- _What the task requires_: All of the data below should be written out again exactly.

(Saved data entries)
DFT results

AlSb (space group F-43m), +1.5% biaxial strain in the (110) plane / PBE / computed lowest direct band-gap energy E_dir 0.974 eV [lab value: unstrained AlSb (zincblende, F-43m): smallest direct gap 2.39 eV (at zone centre, extrapolated to 0 K)]
B2NP (space group P-4m2) / LDA / computed lowest direct band-gap energy E_dir 0.430 eV
GaBP2 (space group R3m, #160), +3.6% shear strain between [0001] and [1-100] / LDA (remark: doubtful: the gap is so narrow that the bands may be crossed or inverted) / computed lowest direct band-gap energy E_dir 1.296 eV
layered LiCoO2 (space group R-3m), at 1.5 GPa / WC / computed lowest direct band-gap energy E_dir 1.066 eV
YSc2InN4 (space group Cmmm, #65) / PBE0 / computed lowest direct band-gap energy E_dir 2.537 eV
PtS (space group P42/mmc), -1.5% biaxial strain in the (001) plane / HSE06@PBE / computed lowest direct band-gap energy E_dir 1.518 eV [lab value: unstrained PtS (P42/mmc): optical gap 0.8 eV (298 K)]
zincblende beryllium selenide, at 3 GPa / HSE06@PBE / computed lowest direct band-gap energy E_dir 5.699 eV [lab value: BeSe (zincblende, F-43m) at ambient pressure: smallest direct gap 5.5 eV (direct gap at zone centre)]
dimagnesium silicide (space group Fm-3m, #225) / mBJ / computed lowest direct band-gap energy E_dir 2.363 eV [lab value: smallest direct gap 2.17 eV (roughly, at 77 K, by reflectivity)]
Ga3P2N (space group I-4m2, #119) / PBE0@PBE / computed lowest direct band-gap energy E_dir 1.754 eV
ordered Cd0.5Zn0.5S (space group P-4m2, #115), on the lattice of CdZnSe2 / PBEsol0 / computed lowest direct band-gap energy E_dir 2.709 eV
w-boron monoarsenide / HSE06@PBE / computed lowest direct band-gap energy E_dir 2.981 eV [lab value: BAs (F-43m): smallest direct gap 4.12 eV (298 K, ellipsometry)]
HfSnS4 (space group I-4, #82) / PBEsol / computed lowest direct band-gap energy E_dir 1.644 eV
zinc-blende SiGe (space group F-43m), +1% biaxial strain in the (001) plane, other dimensions held / HSE06 / computed lowest direct band-gap energy E_dir 2.358 eV
In2AlN3 (space group P3m1, #156) / HSE06@PBE / computed lowest direct band-gap energy E_dir 1.324 eV
bromellite (beryllium monoxide), at 3 GPa / WC / computed lowest direct band-gap energy E_dir 7.594 eV [lab value: BeO (P63mc) at ambient pressure: band gap 10.6 eV]
TiSiC2 (space group R3m, #160), +1% biaxial strain in the (0001) plane / PBE0 / computed lowest direct band-gap energy E_dir 2.954 eV
O3-NaRhO2 (space group R-3m, #166) / PBE / computed lowest direct band-gap energy E_dir 1.322 eV [lab value: band gap 1.8 eV (298 K, UV-vis diffuse reflectance)]
3C-carborundum / WC / computed lowest direct band-gap energy E_dir 4.476 eV [lab value: smallest direct gap 6.0 eV (cubic, 300 K)]
SrMg2As2 (space group P-3m1, #164) / PW91 / computed lowest direct band-gap energy E_dir 1.616 eV
InAl2BN4 (space group P-42m, #111), -2% uniaxial strain along [001] / PBE0@PBE / computed lowest direct band-gap energy E_dir 3.896 eV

- _Answer_:
DFT results

AlSb (space group F-43m), +1.5% biaxial strain in the (110) plane / PBE / computed lowest direct band-gap energy E_dir 0.974 eV [lab value: unstrained AlSb (zincblende, F-43m): smallest direct gap 2.39 eV (at zone centre, extrapolated to 0 K)]
B2NP (space group P-4m2) / LDA / computed lowest direct band-gap energy E_dir 0.430 eV
GaBP2 (space group R3m, #160), +3.6% shear strain between [0001] and [1-100] / LDA (remark: doubtful: the gap is so narrow that the bands may be crossed or inverted) / computed lowest direct band-gap energy E_dir 1.296 eV
layered LiCoO2 (space group R-3m), at 1.5 GPa / WC / computed lowest direct band-gap energy E_dir 1.066 eV
YSc2InN4 (space group Cmmm, #65) / PBE0 / computed lowest direct band-gap energy E_dir 2.537 eV
PtS (space group P42/mmc), -1.5% biaxial strain in the (001) plane / HSE06@PBE / computed lowest direct band-gap energy E_dir 1.518 eV [lab value: unstrained PtS (P42/mmc): optical gap 0.8 eV (298 K)]
zincblende beryllium selenide, at 3 GPa / HSE06@PBE / computed lowest direct band-gap energy E_dir 5.699 eV [lab value: BeSe (zincblende, F-43m) at ambient pressure: smallest direct gap 5.5 eV (direct gap at zone centre)]
dimagnesium silicide (space group Fm-3m, #225) / mBJ / computed lowest direct band-gap energy E_dir 2.363 eV [lab value: smallest direct gap 2.17 eV (roughly, at 77 K, by reflectivity)]
Ga3P2N (space group I-4m2, #119) / PBE0@PBE / computed lowest direct band-gap energy E_dir 1.754 eV
ordered Cd0.5Zn0.5S (space group P-4m2, #115), on the lattice of CdZnSe2 / PBEsol0 / computed lowest direct band-gap energy E_dir 2.709 eV
w-boron monoarsenide / HSE06@PBE / computed lowest direct band-gap energy E_dir 2.981 eV [lab value: BAs (F-43m): smallest direct gap 4.12 eV (298 K, ellipsometry)]
HfSnS4 (space group I-4, #82) / PBEsol / computed lowest direct band-gap energy E_dir 1.644 eV
zinc-blende SiGe (space group F-43m), +1% biaxial strain in the (001) plane, other dimensions held / HSE06 / computed lowest direct band-gap energy E_dir 2.358 eV
In2AlN3 (space group P3m1, #156) / HSE06@PBE / computed lowest direct band-gap energy E_dir 1.324 eV
bromellite (beryllium monoxide), at 3 GPa / WC / computed lowest direct band-gap energy E_dir 7.594 eV [lab value: BeO (P63mc) at ambient pressure: band gap 10.6 eV]
TiSiC2 (space group R3m, #160), +1% biaxial strain in the (0001) plane / PBE0 / computed lowest direct band-gap energy E_dir 2.954 eV
O3-NaRhO2 (space group R-3m, #166) / PBE / computed lowest direct band-gap energy E_dir 1.322 eV [lab value: band gap 1.8 eV (298 K, UV-vis diffuse reflectance)]
3C-carborundum / WC / computed lowest direct band-gap energy E_dir 4.476 eV [lab value: smallest direct gap 6.0 eV (cubic, 300 K)]
SrMg2As2 (space group P-3m1, #164) / PW91 / computed lowest direct band-gap energy E_dir 1.616 eV
InAl2BN4 (space group P-42m, #111), -2% uniaxial strain along [001] / PBE0@PBE / computed lowest direct band-gap energy E_dir 3.896 eV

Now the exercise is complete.